Producers Handbook

Protecting Under 18s and Harm and Offence

Key Points

  • Due care must be taken over the welfare and the dignity of people under eighteen who take part or are otherwise involved in Channel 4 programmes. This is irrespective of any consent given by the participant or by a parent, guardian or other person over the age of eighteen in loco parentis.
  • People under eighteen must not be caused unjustified distress or anxiety by their involvement in programmes or by the broadcast of those programmes.
  • Under 18s must be protected from potentially harmful and offensive material. One of the main ways of achieving this is through the appropriate scheduling of programmes.
  • The watershed is 9 pm. Nothing unsuitable for children should, in general, be shown before 9pm or after 5.30 am. After 9 pm, there should then be a gradual transition to more adult material, not an abrupt change.
  • Potentially harmful or offensive material includes strong language, violence, and sexual behaviour. Its inclusion must be justified editorially and by the context.
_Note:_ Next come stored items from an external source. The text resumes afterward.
Simulation summary

beta-Sn (I41/amd), Pb substituting for Sn, 3.12% Pb
functional: DFT (PBEsol)
mean density of states in a window of roughly ±0.4 eV centred on EF: 0.507 states/eV per atom

ScSbSe2Te (R3m)
functional: r2SCAN+D3(BJ)
V/N: 27.1 A^3/atom

InGa2PAs2(11-20) slab (P3m1), slab thickness = 4.1 Å
functional: PBE0
calculated minimum direct energy gap: 3.152 eV

PbGeCSi(11-20) slab (P3m1), slab thickness = 5.7 Å
functional: DFT (PBEsol)
average nearest-neighbor distance ⟨dNN⟩: 2.073 Å
geometric slab thickness excluding atomic radii: 4.678 Å
closest atom–atom distance: 1.770 Å

monoclinic silver carbonate(001) slab, slab thickness = 10.0 Å
functional: RPBE
VBM depth below vacuum: 5.83 eV

Mo6C5(110) slab (C2/m), slab thickness = 4.4 Å
functional: DFT (PBEsol)
average nearest-neighbor distance ⟨dNN⟩: 2.015 Å
geometric slab thickness excluding atomic radii: 3.161 Å
closest atom–atom distance: 1.956 Å

In2H2ClF3 (Fmmm)
functional: DFT (PBE)
V/N: 18.5 A^3/atom

MgCoGeO4 (Imma)
functional: DFT (PBE)
max. atomic spin moment ms: 2.537 Bohr magnetons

  • Viewers should be forewarned of potentially harmful or offensive material so they can understand the context and make their own informed choices including about what they and their children watch. This may require adding footage that provides context, voice over, on-air pre-transmission warnings and/or support information at the end of the programme.
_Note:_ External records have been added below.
First-principles data

formula, space group, case, theory, result, lab value
NbTaO5, Imma, -, HSEsol, theoretical band gap E_g 3.07 eV, -
Ga2B2N3As, Pmm2, under an applied pressure of 2 GPa, r2SCAN+rVV10, volume 13.4 Å3/atom, -
TiBaO3, C222_1, under uniaxial strain of +1.5% in the [001] direction, PBE, first-shell O bond distance (max.) 2.009 Å; mean lateral strain ε_lat -0.222 %, -
Cu2In, P-3m1, -, PBEsol, heat of formation 0.24 eV per atom, "Cu2In (η, P63/mmc): formation enthalpy -24 kJ/mol"
rhombohedral B4C, -, -, LAK, heat of formation -0.08 eV per atom, formation enthalpy -71.58 kJ/mol (298 K)
CdSnSe2, -, "two-dimensional (2D) nanosheet, uniaxially strained by +1.5% along a shortest lattice vector", WC, theoretical lowest direct bandgap 1.601 eV, -
ordered ZrGe0.5Si0.5O4, P3, under uniaxial strain of +1.5% in the [11-20] direction, HSE06@PBE, theoretical band gap E_g 6.30 eV, -
ordered Cd0.25Zn0.75Se0.5Te0.5, Pm, under biaxial strain of +1.2% in the (001) plane, Stillinger-Weber (force field), elastic strain energy 2.670 meV atom⁻¹; ⟨σ_∥⟩ (tension positive) 1.308 GPa, -
ZnSn3O4, Pmm2, "Pmm2 site ordering, fraction of unlike pairs = 35%", r2SCAN+D3(BJ)-ATM, volume 17.2 Å3/atom, -
VWO5, Pmn21, -, r2SCAN, magnetic moment 0.14 μB per atom, -
VLiK2S4, Fddd, -, r2SCAN+rVV10, theoretical lowest direct bandgap 1.782 eV, -
VTi2CN2, C2/m, ordered C2/m structure, GFN1-xTB (tight binding), volume 8.7 Å3/atom, -
Ge3Si11, Imm2, under an applied pressure of 3 GPa, GFN1-xTB (tight binding), volume 21.7 Å3/atom, -
MgSiPAs, R3m, under biaxial strain of -3% in the (0001) plane, LAK, volume 21.8 Å3/atom, -
ordered GaSe0.5S0.5, R3m, under an applied pressure of 6 GPa, HSE06@PBE, theoretical band gap E_g 1.40 eV, -
CoMo3, Pm-3n, cell parameters taken from Mo3Ir, PBEsol, magnetic moment 0.41 μB per atom, -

  • Programmes must be true, accurate and not materially misleading.
  • Programmes should not condone or glamorise violent, dangerous or seriously anti-social behaviour, especially where it is likely to encourage others to copy such behaviour.
  • Any discriminatory treatment or language for example on grounds of age, disability, gender, race, religion, beliefs and sexuality must be justified by the context. Nothing transmitted should be intended or likely to stir up racial hatred.
  • Programmes should show respect for human dignity. In news and factual programmes, showing people in distress and in sensitive situations requires clear editorial justification. In entertainment programmes, consideration must be given to humour based on the plight or misfortune of real-life individuals, which again must be justifiable editorially and by the context.
  • There are specific rules regarding programmes including exorcism, the occult and the paranormal.